Judd is about as creepy a hotel manager as you would ever hope not to meet: disheveled hair, broken glasses, wooden leg, a coke habit (”happy C made me feel better already”) and a bi-polar personality with homicidal tendencies. More than anything in life, Judd seems to love his pet crocodile, and how it tore apart a mule, leaving the “front part screaming”. Croc will “eat anything, eat anything at all”. “No ordinary ‘gator, that’s a croc.” Yadda, yadda. Creepy enough to make any intelligent lodger turn tail and head for the nearest Red Roof Inn. Wisdom isn’t a commodity in this film, and everyone including drug dealers, whores, pill-popping wives, emasculated city slickers, sickly old men, and little girls aren’t safe from Judd and his croc. Even Snoopy the dog is doomed.

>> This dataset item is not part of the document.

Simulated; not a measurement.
{"formula": "Sr8RhSi2O14", "space_group": "C2", "property": "magnetic ground state among collinear orders", "method": {"name": "r²SCAN", "program": "dft", "known_error": "On insulators without a U in our tests, it told rightly whether a magnet has a net moment or is an antiferromagnet in 124 of 135, missed measured ordered moments by 0.4 μB on average, and gave an order to 9 of 22 that really have none. Its competing phases and elements may have used any of our builds. Put on one zero, their energies agreed within 0.13 meV per atom in nine of ten, but about one magnetic run in fifty ended in another state."}, "notes": ["The moments are spins alone, and a site's is that within a sphere whose radius is about 0.4 of its atom's shortest bond. That holds only a third to three quarters of a 4d or 5d ion's spin.", "A label such as O2 counts that element's sites, in the structure's order."], "caution": "Some of these results are doubtful; see the notes after them.", "structure": {"cell": {"a": 18.877, "b": 5.698, "c": 7.205, "beta": 110.23}, "sites": [["Sr", "4c", 0.0236, 0, 0.7987], ["Sr", "4c", 0.0908, 0.4817, 0.4563], ["Sr", "4c", 0.1654, 0.4992, 0.9897], ["Sr", "4c", 0.1849, 0.9949, 0.2896], ["Rh", "2a", 0, 0.501, 0], ["Si", "4c", 0.1737, 0.9726, 0.7063], ["O", "4c", 0.0386, 0.5042, 0.7549], ["O", "4c", 0.0775, 0.2596, 0.1345], ["O", "4c", 0.0773, 0.7383, 0.1336], ["O", "4c", 0.0908, 0.0212, 0.5383], ["O", "4c", 0.1742, 0.0292, 0.9283], ["O", "4c", 0.1965, 0.697, 0.6997], ["O", "4c", 0.2364, 0.1366, 0.6587]], "relaxed_in": "r²SCAN", "starting_structure": "a guess, made by putting other elements into another crystal's structure, and relaxing or resizing it with learned potentials"}, "values": {"magnetic_order": "antiferromagnetic", "kind_of_order_is_decided_in_this_method": true, "net_moment_μB_per_formula_unit": 0.0, "site_moments_μB": {"Rh": [0.53, -0.53], "O2": [0.06, -0.06], "O3": [0.07, -0.07]}, "list_of_orders": [{"order": "the ground state's order (spins opposed in all of the Rh–Rh pairs at 5.70 Å, none at 7.20 Å and half at 9.86 Å)", "energy_meV_per_magnetic_atom": -10.7}, {"order": "spins opposed in all of the Rh–Rh pairs at 5.70 Å, all at 7.20 Å and half at 9.86 Å", "energy_meV_per_magnetic_atom": -10.6}, {"order": "parallel spins", "energy_meV_per_magnetic_atom": 0}, {"order": "spins opposed in none of the Rh–Rh pairs at 5.70 Å, none at 7.20 Å and all at 9.86 Å", "energy_meV_per_magnetic_atom": 0.0}]}, "ground_state": {"method": "r²SCAN", "program": "dft", "energy_above_hull_meV_per_atom": 1}, "notes_on_the_results": {"notes": ["By their coarse meshes of k-points, the list's energies can be several meV off.", "Spins are opposed in all of the Rh–Rh pairs at 5.70 Å and in none at 7.20 Å. The spins form alternating (110) layers, 5.4 Å apart.", "This is the lowest state found from seven collinear starts. The list's distances and energies, per Rh, are from rougher runs with fewer k-points, on the structure relaxed from parallel spins. With the full k-points, and relaxed only where that promised a gain, this state lies 10.7 meV per Rh below parallel spins. Relaxing this order promised next to no gain, so its structure is the one to which the parallel start relaxed. The list leaves out further states, from +0.1 up.", "Holding a net 3 μB per Rh in place of 1 costs 1.9 eV with no atom moved, so that wasn't relaxed. Holding a net 5 μB per Rh in place of 1 costs 3.9 eV with no atom moved, so that wasn't relaxed.", "Without a U, the gap in r²SCAN of a compound with moments on an open d shell can be several times too narrow.", "The ground state leaves out spin–orbit coupling, which is strong on Rh, and can change or remove the moments, and with them the order and any gap."]}}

The kill count in Eaten Alive is respectable, but the gore is a little conservative. Considering the garish lighting of the set and the over-the-top acting of Neville Brand (Judd), I expected buckets of red bubbling blood, and barrels of quivering guts. I suppose most of the blood and guts end up in the croc’s belly anyway. There is an gristly scythe through the neck moment, ending in a scythe/human body/croc tug of war that is worth seeing.
The DVD comes with two entertaining featurettes: one interview with Robert Englund, and a documentary about Joe Ball, the Texas woman killer who the inspired the film. Eaten Alive is director Tobe Hooper’s follow up to the Texas Chainsaw Massacre. Eaten Alive is a classic, wacky b-horror film, with a quality cast, interesting visuals, a decent kill count and full frontal nudity — crucial classic horror movie viewing.
* Quentin Tarantino nicked this line for Kill Bill 1, a fact to impress your movie geek friends with.